I thoroughly enjoyed reading Howard Wainer’s Truth or Truthiness: Distinguishing Fact From Fiction By Learning to Think Like a Data Scientist. I even laughed out loud occasionally, as there’s a lot of wit on display here, and one gets a strong sense of Wainer’s personality. This is not usual in a book about statistics (although having said that, Angrist and Pischke also do quite well on the clarity and fun front, especially for econometricians.)

Truth or Truthiness a collection of essays in effect, published as a response to this brave new world of truthiness (ie. lies that people believe because they want to) in politics and public debate. Wainer writes very clearly about statistics in general, and his main theme here, causal inference. This is of course dear to the heart of economists, and gratifyingly Wainer recognises that the profession is more scrupulous than most disciplines about causation. The book starts by underlining the importance of having a clear counterfactual in mind and thinking – thinking! – about how it might be possible to estimate the size of any causal effect. As Wainer puts it, “The real world is hopelessly multivariate,” so untangling the causality is never going to happen without careful thought.

I also discovered that one aspect of something that’s bugged me since my thesis days – when I started disaggregating macro data – namely the pitfalls of aggregation, has a name elsewhere in the scholarly forest: “The ecological fallacy, in which apparent structure exists in grouped (eg average) data that disappaears or even reverses on the individual level.” It seems it’s a commonplace in statistics – here’s one clear explanation I found. Actually, I think the aggregation issues are more extensive in economics; for example I once heard Dave Giles do a brilliant lecture on how time aggregation can lead to spurious autocorrelation results.

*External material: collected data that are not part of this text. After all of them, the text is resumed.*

Surrogate-model predictions for materials that may not exist (not first-principles results)

[ML-r²SCAN+D3] amorphous silicon-antimony-tellurium-sulfur (14 at.% Si, 7 at.% Sb, 54 at.% Te and 25 at.% S) (remark: a learned potential made the glass): energy of formation per atom = -0.2 eV per atom
[ML-r²SCAN+rVV10] SnPd2S (No. 187): predicted electronic band gap = 0.0 eV
[ML-r²SCAN+rVV10] amorphous molybdenum-silicon-hydrogen (18 at.% Mo, 23 at.% Si and 59 at.% H, 2.104 g/cm3) (remark: a learned potential made the glass): ΔE_form = 0.1 eV per atom
[ML-r²SCAN+rVV10] Ge15Cu17F3O4 (No. 2): predicted electronic band gap = 0.0 eV
[ML-r2SCAN] MgPt5Rh2 (No. 139): K0 = 234 GPa
[ML-HSE06] AgSrP (No. 194), point defect C_P (remark: further charges may be stable): (1−/0) acceptor level above the valence band = 0.0 eV
[ML-r2SCAN] V2Mo (I4/mmm), (114) surface: work function Φ = 4.1 eV
[ML-r2SCAN] ORu4 (No. 166), (10-17) surface: work function Φ = 4.9 eV
[ML-r2SCAN] NdP3O9·3H2O (No. 174): valence-band hole effective mass = 15 m_e
[ML-r2SCAN] UDyO4 (No. 141), (112) surface: surface formation energy = 0.9 J m⁻²
[ML-r²SCAN+rVV10] MnCa2S3 (No. 63): average electron effective mass = 0.7 m_e
[ML-r2SCAN] a-SiO2/a-HfO2 (oxide layer: 75% Sm + 25% Na) (remark: a learned potential made the glass; this method failed a lab check; the HfO2 is largely crystalline): Vth shift = -0.87 V
[ML-r2SCAN] CuSmO2 (No. 166), (10-17) surface: surface formation energy = 1.0 J m⁻²
[ML-r2SCAN] Ba4Sb2Te (I-42d), (101) surface: ionisation energy = 3.2 eV
[ML-HSE06] Li4PoO4 (No. 63): predicted electronic band gap = 3.3 eV
[ML-HSE06] Ba3BiInO6 (R-3c), (11-26) surface, from the bulk band edges: ionisation energy = 4.0 eV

ML-r2SCAN+SOC gives Tl$_{2}$K$_{3}$CsCl$_{6}$ (C2/m, No. 12) a linear spin-splitting coefficient of the conduction band of 0.0000 eV Å.

ML-r2SCAN+SOC predicts that Ba3BiN (Pm-3m) has a linear spin-splitting coefficient of the conduction band of 0.0000 eV Å.

ML-r2SCAN+SOC predicts that C10H18SrN4O8 (C2/m) has a linear spin-splitting coefficient of the conduction band of 0.0000 eV Å.

ML-r2SCAN+SOC predicts that K21ZnGa2Au7S18 (R-3c) has a linear spin-splitting coefficient of the conduction band of 0.0000 eV Å.

ML-r2SCAN+SOC predicts that RbGeSe$_{4}$ (P2$_{1}$/c, No. 14) has a linear spin-splitting coefficient of the conduction band of 0.0000 eV Å.

ML-r2SCAN+SOC predicts that Pt$_{3}$Sr$_{2}$O$_{8}$ (C2/m, No. 12) has a linear spin-splitting coefficient of the conduction band of 0.0000 eV Å.

ML-r2SCAN+SOC gives Ba$_{3}$Na$_{3}$Ge$_{4}$BiO$_{15}$ (P2$_{1}$, No. 4) a linear spin-splitting coefficient of the conduction band of 0.0662 eV Å.

ML-r2SCAN+SOC predicts that Zn$_{3}$Sb$_{2}$P$_{4}$ (Pc, No. 7) has a linear spin-splitting coefficient of the conduction band of 0.2189 eV Å.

Having said how much I enjoyed reading Truth or Truthiness, I’m not sure who it’s aimed at who isn’t already really interested in statistics. For newcomers to Wainer, I’d recommend his wonderful earlier books, Picturing the Uncertain World, and Graphical Discovery. They’re up there with Edward Tufte’s books on intelligent visualisation (rather than the decorative visualisation that’s become unfortunately common).